(WHAT TO PRODUCE) From the data below, please reproduce exactly everything from the line that contains "d_min(Se–Se): 4.087 Å" down to the line that contains "average nearest-neighbor distance ⟨dNN⟩: 2.498", with both ends included.

··· MATERIAL TO PROCESS

Computed values

3R-LaCuO2, Eu_La defect, 6.25% Eu-doped
functional: GGA-PBEsol
unit cell dimension a: 3.814 Å
lattice constant c: 16.75 Å
mean dopant-site bond length (CN = 6): 2.372 Å
change in average atomic volume: -0.534 %

Ti-Ni-Al compound Ti2Ni2Al (No. 127), Cu_Ni defect, site fraction 1/12
functional: r2SCAN meta-GGA
unit cell dimension a: 6.738 Å
lattice constant c: 3.052 Å
mean dopant-site bond length (CN = 9): 2.576 Å
change in average atomic volume: 0.498 %

β-Ge3N4 (P63/m), Sb substituting for N (site 2 of 2), 1 in 16
functional: r2SCAN meta-GGA
unit cell dimension a: 8.311 Å
lattice constant c: 3.100 Å
mean dopant-site bond length (CN = 3): 2.398 Å
change in average atomic volume: 7.131 %

cooperite (platinum monosulfide), Al_Pt defect, site fraction 1/16
functional: r2SCAN meta-GGA
unit cell dimension a: 3.485 Å
lattice constant c: 6.152 Å
mean dopant-site bond length (CN = 4): 2.413 Å
change in average atomic volume: 0.039 %

Ti4AuN3 (titanium gold nitride) (No. 194), B_N defect (site 2 of 2), 16.7% B-doped
functional: r2SCAN meta-GGA
unit cell dimension a: 3.027 Å
lattice constant c: 23.48 Å
mean dopant-site bond length (CN = 6): 2.182 Å
change in average atomic volume: 2.284 %

Y2Sc5GaN8 (yttrium scandium gallium nitride) (No. 21)
functional: r2SCAN meta-GGA
unit cell dimension a: 6.506 Å
lattice constant b: 9.127 Å
lattice constant c: 6.508 Å

Zr3Ge2SiN8 (No. 44), In_Zr defect (6-fold site), site fraction 1/6
functional: GGA-PBEsol
unit cell dimension a: 5.918 Å
lattice constant b: 6.166 Å
lattice constant c: 9.147 Å
mean dopant-site bond length (CN = 6): 2.245 Å
change in average atomic volume: 0.701 %

Hf3SiO8 (No. 215), Bi_Si defect, site fraction 1/4
functional: HSE06 hybrid DFT
unit cell dimension a: 5.050 Å
mean dopant-site bond length (CN = 4): 2.071 Å
change in average atomic volume: 3.236 %

CaPt3PdB (calcium platinum palladium boride) (No. 191)
functional: r2SCAN meta-GGA
unit cell dimension a: 5.446 Å
lattice constant c: 7.569 Å

V2MoRu (P4/mmm)
functional: r2SCAN meta-GGA
unit cell dimension a: 4.275 Å
lattice constant c: 3.013 Å

Cs3KS2 (cesium potassium sulfide) (No. 115), Sr_Cs defect (site 2 of 3), site fraction 1/12
functional: r2SCAN meta-GGA
unit cell dimension a: 5.675 Å
lattice constant c: 8.021 Å
mean dopant-site bond length (CN = 4): 3.053 Å
change in average atomic volume: 0.715 %

Mn3FeSi4 (R3), Au substituting for Fe, 1 in 4
functional: GGA-PBEsol
unit cell dimension a: 6.344 Å
lattice constant c: 7.772 Å
mean dopant-site bond length (CN = 13): 2.653 Å
change in average atomic volume: 2.379 %

Pd-Ni-In compound Pd3Ni3In14 (No. 160), Tl_In defect (next to 4 In and 3 Ni), site fraction 1/28
functional: r2SCAN meta-GGA
unit cell dimension a: 13.24 Å
lattice constant c: 8.088 Å
mean dopant-site bond length (CN = 7): 2.925 Å
change in average atomic volume: 0.379 %

Y2ScGa9 (P4/mmm)
functional: GGA-PBEsol
unit cell dimension a: 4.154 Å
lattice constant c: 12.50 Å

La6As2P3Se (No. 2), Si_As defect, site fraction 1/6
functional: r2SCAN meta-GGA
unit cell dimension a: 4.326 Å
lattice constant b: 8.671 Å
lattice constant c: 9.679 Å
mean dopant-site bond length (CN = 6): 3.067 Å
change in average atomic volume: 0.297 %

In2GaP2As (Cm), Pb substituting for In (next to 1 As and 3 P), 1 in 12
functional: r2SCAN meta-GGA
unit cell dimension a: 13.72 Å
lattice constant b: 4.111 Å
lattice constant c: 5.867 Å
mean dopant-site bond length (CN = 4): 2.722 Å
change in average atomic volume: 1.382 %

Ni-Zn-Al compound Ni3ZnAl2 (No. 123), Cu_Al defect, site fraction 1/8
functional: r2SCAN meta-GGA
unit cell dimension a: 2.859 Å
lattice constant c: 8.516 Å
mean dopant-site bond length (CN = 8): 2.473 Å
change in average atomic volume: -0.667 %

V-Rh compound VRh8 (No. 139)
functional: r2SCAN meta-GGA
unit cell dimension a: 8.047 Å
lattice constant c: 3.781 Å
density: 11.86 g cm⁻³
average nearest-neighbor distance ⟨dNN⟩: 2.632 Å
minimum interatomic distance: 2.607 Å

Mg-Ti-Rh-Zn compound MgTiRh4Zn2 (No. 123), Cd_Zn defect (site 1 of 2), site fraction 1/8
functional: r2SCAN meta-GGA
unit cell dimension a: 4.295 Å
lattice constant c: 6.092 Å
mean dopant-site bond length (CN = 8): 2.681 Å
change in average atomic volume: 1.363 %

cubic monocalcium silicate perovskite (No. 221), Sr_Ca defect, site fraction 1/8
functional: r2SCAN meta-GGA
unit cell dimension a: 3.582 Å
mean dopant-site bond length (CN = 12): 2.561 Å
change in average atomic volume: 0.944 %

HfTi5NbN7 (Imm2), Mo substituting for Ti (site 5 of 5), 10% Mo
functional: r2SCAN meta-GGA
unit cell dimension a: 3.040 Å
lattice constant b: 4.319 Å
lattice constant c: 21.42 Å
mean dopant-site bond length (CN = 6): 2.192 Å
change in average atomic volume: 0.387 %

Ca-La-Co-Bi compound CaLa2CoBi (No. 10), Sr_La defect, site fraction 1/12
functional: r2SCAN meta-GGA
unit cell dimension a: 5.096 Å
lattice constant b: 5.174 Å
lattice constant c: 5.577 Å
mean dopant-site bond length (CN = 2): 2.900 Å
change in average atomic volume: 0.839 %

Rb4Ag2As2SeS7 (No. 1), dopant pair: middle
functional: HSE06 hybrid DFT
unit cell dimension a: 7.847 Å
lattice constant b: 11.31 Å
lattice constant c: 11.64 Å
d_min(Se–Se): 4.087 Å

CsCl-type ruthenium monosilicide, Pb_Ru defect, site fraction 1/16
functional: r2SCAN meta-GGA
unit cell dimension a: 2.954 Å
mean dopant-site bond length (CN = 8): 2.725 Å
change in average atomic volume: 4.243 %

CdI2-type palladium ditelluride
functional: GGA-PBEsol
unit cell dimension a: 4.039 Å
lattice constant c: 5.055 Å
expt.: a = 4.03, c = 5.12 Å (CdI2 type (C6))

Nb3WVC5 (niobium tungsten vanadium carbide) (No. 160)
functional: r2SCAN meta-GGA
unit cell dimension a: 3.115 Å
lattice constant c: 37.90 Å

Co-Pt-Al compound CoPtAl6 (No. 8)
functional: GGA-PBEsol
unit cell dimension a: 4.871 Å
lattice constant b: 2.827 Å
lattice constant c: 17.46 Å
density: 5.768 g cm⁻³
average nearest-neighbor distance ⟨dNN⟩: 2.647 Å
average distance from Pt to its 12 nearest neighbors: 2.713 Å

chalcopyrite ZnGeP2 (I-42d), Te substituting for Ge, 1 in 8
functional: r2SCAN meta-GGA
unit cell dimension a: 5.480 Å
lattice constant c: 10.90 Å
mean dopant-site bond length (CN = 4): 2.661 Å
change in average atomic volume: 2.803 %

Co-Ni compound Co5Ni2, thin (001)-oriented layer, ~11 Å thick ({210} of the parent cubic lattice)
functional: GGA-PBEsol
unit cell dimension a: 3.486 Å
lattice constant b: 7.715 Å
average nearest-neighbor distance ⟨dNN⟩: 2.367 Å
z_max − z_min of the atomic positions: 9.739 Å

GaAl2PSb2 (No. 44)
functional: HSE06 hybrid DFT
unit cell dimension a: 4.191 Å
lattice constant b: 12.57 Å
lattice constant c: 5.925 Å
density: 4.237 g cm⁻³
average nearest-neighbor distance ⟨dNN⟩: 2.475 Å
average distance from Ga to its 4 nearest neighbors: 2.554 Å

MgCd3Hg3S7 (magnesium cadmium mercury sulfide) (No. 1), Cu_Cd defect (site 1 of 3), site fraction 1/6
functional: r2SCAN meta-GGA
unit cell dimension a: 4.102 Å
lattice constant b: 9.242 Å
lattice constant c: 10.05 Å
mean dopant-site bond length (CN = 4): 2.310 Å
change in average atomic volume: -2.687 %

L12 Ni3Ge (Pm-3m)
functional: r2SCAN meta-GGA
unit cell dimension a: 3.533 Å
density: 9.368 g cm⁻³
average nearest-neighbor distance ⟨dNN⟩: 2.498 Å
average distance from Ge to its 12 nearest neighbors: 2.498 Å
expt.: a = 3.572 Å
Within r²SCAN, filled beta-Mn-type Mo3Pd2N is found to have a density of 10.76 g cm⁻³, a formation energy ΔEcp relative to the most competing phases of -17 meV/atom, an atomisation energy per atom of 5.22 eV/atom and an electronic density of states at the Fermi level N(EF) of 0.27 per eV per atom.
C15 YFe2 (Fd-3m) was studied in r²SCAN, where its maximum local moment m_max equals 2.58 Bohr magnetons, its magnetization equals 0.87 T, its absolute spin polarisation at the Fermi level equals 75 % and its magnetic energy difference ΔE = E_other − EFM (lowest-energy other order) equals 81.2 meV per magnetic atom. In the lab, it shows an ordered moment of 1.77 μB (cubic, for Fe, from net magnetization and neutron Y moment) and a saturation moment per atom of 1 μB (10 K, saturation magnetisation).
Within r2SCAN+rVV10, Ba5Sb2O2 (Cc) is found to have a bulk modulus of 37 GPa.
Within r2SCAN+rVV10, for the best-conducting or the mean polarisation, Ti2Sn3 (Cmce) (remark: above a zero of ε1 at 0.45 eV that is too damped to count) is found to have a first plasmon energy Ep (best-conducting or mean polarisation) of 15.88 eV.
Within HSE, La4AuTe3 (Pm-3m) is found to have a calculated electronic band gap of 0.0 eV.
Within r2SCAN+U, Bi2NiMnO6 (C2/c) (remark: without scattering by spins) is found to have a lattice thermal conductivity along the a axis at 300 K from the Boltzmann transport equation with r2SCAN+U of 2.63 W/mK, a r2SCAN+U phonon thermal conductivity in the b direction at 300 K from the Boltzmann transport equation of 2.47 W/mK, a lattice thermal conductivity along the c axis at 300 K (BTE, r2SCAN+U) of 2.50 W/mK, a r2SCAN+U Boltzmann-transport lattice thermal conductivity κl along the highest-κ direction at 300 K of 2.64 W/mK and an average κL at 300 K without isotope scattering (r2SCAN+U, phonon BTE) of 2.52 W/mK.
Gd2Ni2Cl (P-6m2) was studied in r2SCAN+rVV10, where its density equals 7.38 g cm⁻³, its formation energy ΔEcp relative to the most competing phases equals 22 meV/atom, its atomisation energy per atom equals 4.88 eV/atom and its electronic density of states at the Fermi level N(EF) equals 0.81 per eV per atom.
Within r²SCAN, W2Co3P (P6_3/mmc) is found to have a net magnetization of 0.0 μB/atom.
Within G0W0 from r2SCAN (with r2SCAN's spin-orbit coupling added), Hg2ReO5 (P-1) is found to have a calculated minimum direct band gap (G0W0+SOC) of 3.13 eV and a smallest vertical gap minus band gap by single-shot GW including spin-orbit effects of 0.21 eV.
Sc2In3Al (Cmmm) was studied in r²SCAN, where its volume per atom equals 21 Å³ per atom.
ZnZrNb2O8 (C2/c) (temperature: 300, grain: 20) was studied in HSE, where its HSE06 BTE lattice thermal conductivity κL in the best-conducting direction at 300 K equals 4.31 W/mK, its directionally averaged lattice thermal conductivity κL of the isotopically pure crystal at 300 K from the HSE06 phonon BTE equals 3.12 W/mK, its 4-phonon scattering normalised by total scattering for heat-transporting modes at 300 K (phonon Boltzmann equation, HSE06 hybrid DFT) equals 9.0 %, its cutoff MFP giving half of the total lattice thermal conductivity at 300 K by the BTE with the HSE06 hybrid functional equals 10.2 nm, its a-axis lattice thermal conductivity at 300 K (BTE, HSE06) equals 3.15 W/mK and its κph,b (300 K, HSE06 BTE) equals 1.86 W/mK.
Within HSE, CaY2O4 (Pnma) is found to have a volume per atom of 14 Å³ per atom.
Within r²SCAN, K2PbIn2O6 (Cmcm) is found to have an ε_elec from r2SCAN of 3.59.
Within r²SCAN, the (110) surface of antiperovskite Sc3AlC (Pm-3m) is found to have a work function Φ of 2.5 eV.
Within the Boltzmann equation for a metal (on r2SCAN's electron-phonon coupling, with PBEsol's spin-orbit correction), TaGeSi (P3_212) is found to have a r2SCAN electron mean free path at 300 K, including any spin-orbit correction of 5.5 nm, a resistivity due to phonon scattering at 300 K, calculated with the r2SCAN functional and any correction for spin-orbit interaction of 46.29 μΩ cm, an electrical resistivity of a square nanowire 8 nm wide at 300 K (r2SCAN, with any SOC correction) of 49.8 μΩ cm, a Drude relaxation time at 300 K (r2SCAN, with any spin-orbit correction) of 8.1 fs, an electrical resistivity anisotropy ratio (max/min) of 1.42 and an electron-phonon resistivity at 300 K along the direction of highest conductivity of 37.22 μΩ cm.
Within HSE06 with independent particles, at long wavelengths, SrLaFeO4 (I4mm) is found to have a zero-frequency IPA birefringence from the HSE06 band structure of 0.001 and a HSE06 independent-particle refractive index in the long-wavelength limit of 2.05.
Within r2SCAN+rVV10, mu-Nb6Co7 is found to have a maximum local moment m_max of 1.89 Bohr magnetons, a magnetization of 0.00 T, an absolute spin polarisation at the Fermi level of 0.00 % and a magnetic energy difference ΔE = E_other − EFM (lowest-energy other order) of -5 meV per magnetic atom.
Within HSE06+D3, Al2SbSe4 (P4/nnc) is found to have a net magnetization of 0.0 μB/atom.
The (001) surface of Zr8O3N2 (C2/m) was studied in r²SCAN, where its work function Φ equals 3.8 eV.
Within r²SCAN, the (100) face of Zn2TiO4 (C2/m) is found to have a valence band maximum below the vacuum level of 6.2 eV.
Within r²SCAN, the (105) face of Sc3PS2 (Immm) is found to have a work function Φ of 2.9 eV.
Within r²SCAN, CaRuO3 (Pnma) is found to have a maximum local moment m_max of 1.13 Bohr magnetons, a magnetization of 0.41 T, an absolute spin polarisation at the Fermi level of 100 % and a magnetic energy difference ΔE = E_other − EFM (lowest-energy other order) of 35 meV per magnetic atom.
chalcopyrite CuAlTe2 (temperature: 300) was studied in Boltzmann equation in the hybrid HSE06, where its average κL at 300 K (HSE06, BTE) equals 8.38 W/mK, its LTC in the most thermally resistive direction at 300 K from the phonon Boltzmann equation at the HSE06 level equals 8.33 W/mK, its anisotropy factor κ_lat(max)/κ_lat(min) at T = 300 K from the BTE with the HSE06 hybrid functional equals 1.02, its avg. phonon linewidth/frequency (300 K, BTE, HSE06) equals 1.09 % and its ratio of coherences' conductivity κC to total lattice thermal conductivity at 300 K (Boltzmann equation, HSE06) equals 1.25 %. Experimentally, it has a thermal conductivity of 0.032 W/(cm K) (chalcopyrite).
Within r²SCAN, LaSbO4 (P21/c) (no spin) is found to have a density of 4.66 g cm⁻³ and an atomisation energy per atom of 5.38 eV/atom.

······

(ANSWER FOR THE TASK)
d_min(Se–Se): 4.087 Å

CsCl-type ruthenium monosilicide, Pb_Ru defect, site fraction 1/16
functional: r2SCAN meta-GGA
unit cell dimension a: 2.954 Å
mean dopant-site bond length (CN = 8): 2.725 Å
change in average atomic volume: 4.243 %

CdI2-type palladium ditelluride
functional: GGA-PBEsol
unit cell dimension a: 4.039 Å
lattice constant c: 5.055 Å
expt.: a = 4.03, c = 5.12 Å (CdI2 type (C6))

Nb3WVC5 (niobium tungsten vanadium carbide) (No. 160)
functional: r2SCAN meta-GGA
unit cell dimension a: 3.115 Å
lattice constant c: 37.90 Å

Co-Pt-Al compound CoPtAl6 (No. 8)
functional: GGA-PBEsol
unit cell dimension a: 4.871 Å
lattice constant b: 2.827 Å
lattice constant c: 17.46 Å
density: 5.768 g cm⁻³
average nearest-neighbor distance ⟨dNN⟩: 2.647 Å
average distance from Pt to its 12 nearest neighbors: 2.713 Å

chalcopyrite ZnGeP2 (I-42d), Te substituting for Ge, 1 in 8
functional: r2SCAN meta-GGA
unit cell dimension a: 5.480 Å
lattice constant c: 10.90 Å
mean dopant-site bond length (CN = 4): 2.661 Å
change in average atomic volume: 2.803 %

Co-Ni compound Co5Ni2, thin (001)-oriented layer, ~11 Å thick ({210} of the parent cubic lattice)
functional: GGA-PBEsol
unit cell dimension a: 3.486 Å
lattice constant b: 7.715 Å
average nearest-neighbor distance ⟨dNN⟩: 2.367 Å
z_max − z_min of the atomic positions: 9.739 Å

GaAl2PSb2 (No. 44)
functional: HSE06 hybrid DFT
unit cell dimension a: 4.191 Å
lattice constant b: 12.57 Å
lattice constant c: 5.925 Å
density: 4.237 g cm⁻³
average nearest-neighbor distance ⟨dNN⟩: 2.475 Å
average distance from Ga to its 4 nearest neighbors: 2.554 Å

MgCd3Hg3S7 (magnesium cadmium mercury sulfide) (No. 1), Cu_Cd defect (site 1 of 3), site fraction 1/6
functional: r2SCAN meta-GGA
unit cell dimension a: 4.102 Å
lattice constant b: 9.242 Å
lattice constant c: 10.05 Å
mean dopant-site bond length (CN = 4): 2.310 Å
change in average atomic volume: -2.687 %

L12 Ni3Ge (Pm-3m)
functional: r2SCAN meta-GGA
unit cell dimension a: 3.533 Å
density: 9.368 g cm⁻³
average nearest-neighbor distance ⟨dNN⟩: 2.498 Å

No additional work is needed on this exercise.